▶ Prompt: Only lines holding "join" are wanted; copy each of them from the records below.

⟨

r2SCAN run on Ta in P4_2/mnm finished: lattice constant a = 10.209 Å, lattice constant c = 5.304 Å; vs expt.: a = 10.194, c = 5.313 Å (tetragonal beta-uranium type, X-ray diffraction)
r2SCAN run on NaCl-type GaN with zinc substituting for 2.08% of the cations and oxygen for 2.08% of the anions, no applied stress, one SQS realization with cell contents Ga47ZnN47O (remark: not checked against measurements) finished: lattice constant a = 4.221 Å
r2SCAN run on Os2B3 in P6_3/mmc finished: lattice constant a = 2.929 Å, lattice constant c = 12.868 Å; vs expt.: a = 2.91, c = 12.91 Å (hexagonal)
r2SCAN+rVV10 run on rutile-type TiO2, (110) film clamped to the lattice of IrO2, space group Cmm2, the ideal rutile cell's axes a ≤ b (remark: not checked against measurements) finished: lattice constant a = 4.492 Å, lattice constant b = 4.492 Å, lattice constant c = 3.161 Å, volume per formula unit = 31.89 Å³, largest deviation of a cell angle from 90° = 0.5 degrees
r2SCAN+rVV10 run on (Ga, Nb) co-doped SrTiO3 perovskite (1 Ga and 1 Nb on Ti sites per 8 f.u.), lowest-energy config. found, stress = 0, SG P1, pseudocubic a ≤ b ≤ c (remark: not checked against measurements) finished: lattice constant a = 3.901 Å, lattice constant b = 3.901 Å, lattice constant c = 3.922 Å, volume per formula unit = 59.67 Å³, mean bond angle at the anions that join octahedra = 172.4 degrees
LDA run on B-doped rocksalt Al0.75Sc0.25N with 8.33% of the cation sites substituted, no applied stress, one SQS realization with cell contents Al32Sc12B4N48 (remark: not checked against measurements) finished: lattice constant a = 4.145 Å
r2SCAN+rVV10 run on rutile-type TiO2, (110) film strained 25% of the way to the lattice of SnO2, space group Imma, the ideal rutile cell's axes a ≤ b (remark: not checked against measurements; its symmetry isn't settled) finished: lattice constant a = 4.584 Å, lattice constant b = 4.584 Å, lattice constant c = 3.013 Å, volume per formula unit = 31.65 Å³, largest deviation of a cell angle from 90° = 1.0 degrees
r2SCAN+rVV10 run on zinc blende AlN doped with 16.7% In on the cation sites, no applied stress, one SQS realization with cell contents Al40In8N48 (remark: not checked against measurements) finished: lattice constant a = 4.464 Å
LDA run on Gd- and Ta-codoped o-HfO2 (Pca2₁), Gd at 3.12% and Ta at 3.12% of the cation sublattice, no applied stress, one SQS realization with cell contents Hf30GdTaO64 (remark: not checked against measurements) finished: lattice constant a = 5.189 Å, lattice constant b = 4.986 Å, lattice constant c = 5.006 Å
r2SCAN run on Zr5ZnSb3 in P63/mcm finished: lattice constant a = 8.636 Å, lattice constant c = 5.849 Å; vs expt.: a = 8.555, c = 5.82 Å (Hf5Sn3Cu type)
LDA run on perovskite polymorph of BaZrO3, (001) film at +2% biaxial strain, space group Fmmm, pseudocubic axes a ≤ b (remark: not checked against measurements; its symmetry isn't settled) finished: lattice constant a = 4.229 Å, lattice constant b = 4.229 Å, lattice constant c = 4.097 Å, volume per formula unit = 73.26 Å³, mean bond angle at the anions that join octahedra = 171.8 degrees
r2SCAN+rVV10 run on perovskite polymorph of SrTiO3, (111) film clamped to the lattice of SrRuO3, space group Cc, pseudocubic axes a ≤ b ≤ c (remark: not checked against measurements) finished: lattice constant a = 3.903 Å, lattice constant b = 3.903 Å, lattice constant c = 3.903 Å, volume per formula unit = 59.44 Å³, mean bond angle at the anions that join octahedra = 172.7 degrees, largest deviation of a cell angle from 90° = 0.2 degrees
r2SCAN run on polar o-phase (Pca21) Hf0.25Zr0.75O2 containing uncompensated O vacancies at a site concentration of 3.12%, no applied stress, one SQS realization with cell contents Zr24Hf8O62 (remark: not checked against measurements) finished: lattice constant a = 5.273 Å, lattice constant b = 5.063 Å, lattice constant c = 5.070 Å
PBEsol run on rock salt ZnO with uncompensated vacancies on 4.17% of the O sites, unstrained Zn48O46 supercell (remark: not checked against measurements) finished: lattice constant a = 4.259 Å
LDA run on wurtzite AlN co-doped with Be (25% of cation sites) and Ge (25% of cation sites), no applied stress, one SQS realization with cell contents Al24Be12Ge12N48 (remark: not checked against measurements) finished: lattice constant a = 3.024 Å, lattice constant c = 4.886 Å
r2SCAN run on Ca- and Nb-codoped o-ZrO2 (Pca2₁), Ca at 3.12% and Nb at 6.25% of the cation sublattice, no applied stress, one SQS realization with cell contents Zr29Nb2CaO64 (remark: not checked against measurements) finished: lattice constant a = 5.288 Å, lattice constant b = 5.068 Å, lattice constant c = 5.098 Å
PBEsol run on wurtzite Al0.67Sc0.33N with substitutional Be on 12.5% of cations, charge-compensated by N vacancies on 4.17% of the N sublattice, no applied stress, one SQS realization with cell contents Al26Sc16Be6N46 (remark: not checked against measurements) finished: lattice constant a = 3.280 Å, lattice constant c = 4.817 Å
r2SCAN+rVV10 run on orthorhombic Pca2_1 HfO2 with Al and Ti on 6.25% and 3.12% of the cation sites and compensating V_O on 1.56% of the O sites, no applied stress, one SQS realization with cell contents Hf29Al2TiO63 (remark: not checked against measurements) finished: lattice constant a = 5.226 Å, lattice constant b = 4.986 Å, lattice constant c = 5.029 Å
r2SCAN+rVV10 run on wurtzite AlN with Gd on 16.7% of the cation sites, (0001) film at -1% biaxial strain, one quasi-random Al40Gd8N48 cell (remark: not checked against measurements) finished: lattice constant a = 3.195 Å, lattice constant c = 5.144 Å
r2SCAN+rVV10 run on In-doped layered hexagonal Al0.67Sc0.33N (2.08% of cation sites, layers held flat), no applied stress, one SQS realization with cell contents Al31Sc16InN48 (remark: not checked against measurements) finished: lattice constant a = 3.439 Å, lattice constant c = 4.293 Å
r2SCAN run on rock salt Al0.75Sc0.25N with compensating vacancies on 4.17% of the cation sites and compensating vacancies on 4.17% of the N sites, stress-free, one quasi-random Al34Sc12N46 cell finished: lattice constant a = 4.191 Å
PBEsol run on wurtzite Al0.67Sc0.33N with Ga on 8.33% of the cation sites, (0001) film at -1% biaxial strain, one quasi-random Al28Sc16Ga4N48 cell (remark: not checked against measurements) finished: lattice constant a = 3.238 Å, lattice constant c = 5.072 Å
r2SCAN run on orthorhombic TiNiSi, b is the shortest and c the longest lattice vector finished: lattice constant a = 6.127 Å, lattice constant b = 3.642 Å, lattice constant c = 6.966 Å; vs expt.: a = 6.139 Å (powder, Guinier X-ray diffraction, on the paper's own axes)
LDA run on (Nd, F) co-doped rutile TiO2 with 1 Nd replacing Ti and 1 F replacing O in 8 formula units, most stable configuration found, cell and ions fully relaxed, P1 symmetry, ideal rutile axes (a ≤ b) (remark: not checked against measurements; the rutile cell is partly reconstructed) finished: lattice constant a = 4.840 Å, lattice constant b = 4.873 Å, lattice constant c = 2.950 Å, volume per formula unit = 34.42 Å³, largest deviation of a cell angle from 90° = 8.4 degrees
r2SCAN+rVV10 run on rock salt GaN with Mg on 4.17% of the cation sites and Ti on 4.17% of the cation sites, stress-free, one quasi-random Ga44Mg2Ti2N48 cell (remark: not checked against measurements) finished: lattice constant a = 4.217 Å
r2SCAN+rVV10 run on Lu-substituted wurtzite Al0.75Sc0.25N (12.5% cation-site substitution), no applied stress, one SQS realization with cell contents Al30Sc12Lu6N48 (remark: not checked against measurements) finished: lattice constant a = 3.308 Å, lattice constant c = 5.005 Å
r2SCAN+rVV10 run on layered hexagonal (held flat) AlN with In on 8.33% of the cation sites, clamped to the wurtzite phase's (0001) plane at -3% biaxial strain, one quasi-random Al44In4N48 cell (remark: not checked against measurements) finished: lattice constant a = 3.044 Å, lattice constant c = 4.984 Å
r2SCAN+rVV10 run on rutile TiO2 with 1 Al for Ti and 1 interstitial H in 8 formula units, lowest arrangement found, (110) film clamped to the lattice of SnO2, space group P1, the ideal rutile cell's axes a ≤ b (remark: not checked against measurements) finished: lattice constant a = 4.548 Å, lattice constant b = 4.608 Å, lattice constant c = 3.201 Å, volume per formula unit = 33.48 Å³, largest deviation of a cell angle from 90° = 3.5 degrees
HSE06 run on polar orthorhombic (Pca21) ZrO2 with Si on 6.25% of the cation sites, stress-free, one quasi-random Zr30Si2O64 cell (remark: not checked against measurements; the polar phase is strongly distorted) finished: lattice constant a = 5.318 Å, lattice constant b = 5.044 Å, lattice constant c = 5.061 Å
LDA run on orthorhombic Pca2_1 Hf0.5Zr0.5O2 with Al and Si on 12.5% and 6.25% of the cation sites and compensating V_O on 3.12% of the O sites, no applied stress, one SQS realization with cell contents Hf13Zr13Al4Si2O62 (remark: not checked against measurements; the polar phase is strongly distorted) finished: lattice constant a = 5.153 Å, lattice constant b = 4.935 Å, lattice constant c = 4.972 Å
PBEsol run on wurtzite AlN doped with 16.7% B on the cation sites, with the dopants aligned in continuous columns along the c axis, unstrained Al40B8N48 supercell (remark: not checked against measurements) finished: lattice constant a = 3.029 Å, lattice constant c = 4.823 Å
LDA run on In-doped rocksalt AlN with 50% of the cation sites substituted, no applied stress, one SQS realization with cell contents Al24In24N48 (remark: not checked against measurements) finished: lattice constant a = 4.365 Å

⟩

▶ Answer section:
r2SCAN+rVV10 run on (Ga, Nb) co-doped SrTiO3 perovskite (1 Ga and 1 Nb on Ti sites per 8 f.u.), lowest-energy config. found, stress = 0, SG P1, pseudocubic a ≤ b ≤ c (remark: not checked against measurements) finished: lattice constant a = 3.901 Å, lattice constant b = 3.901 Å, lattice constant c = 3.922 Å, volume per formula unit = 59.67 Å³, mean bond angle at the anions that join octahedra = 172.4 degrees
LDA run on perovskite polymorph of BaZrO3, (001) film at +2% biaxial strain, space group Fmmm, pseudocubic axes a ≤ b (remark: not checked against measurements; its symmetry isn't settled) finished: lattice constant a = 4.229 Å, lattice constant b = 4.229 Å, lattice constant c = 4.097 Å, volume per formula unit = 73.26 Å³, mean bond angle at the anions that join octahedra = 171.8 degrees
r2SCAN+rVV10 run on perovskite polymorph of SrTiO3, (111) film clamped to the lattice of SrRuO3, space group Cc, pseudocubic axes a ≤ b ≤ c (remark: not checked against measurements) finished: lattice constant a = 3.903 Å, lattice constant b = 3.903 Å, lattice constant c = 3.903 Å, volume per formula unit = 59.44 Å³, mean bond angle at the anions that join octahedra = 172.7 degrees, largest deviation of a cell angle from 90° = 0.2 degrees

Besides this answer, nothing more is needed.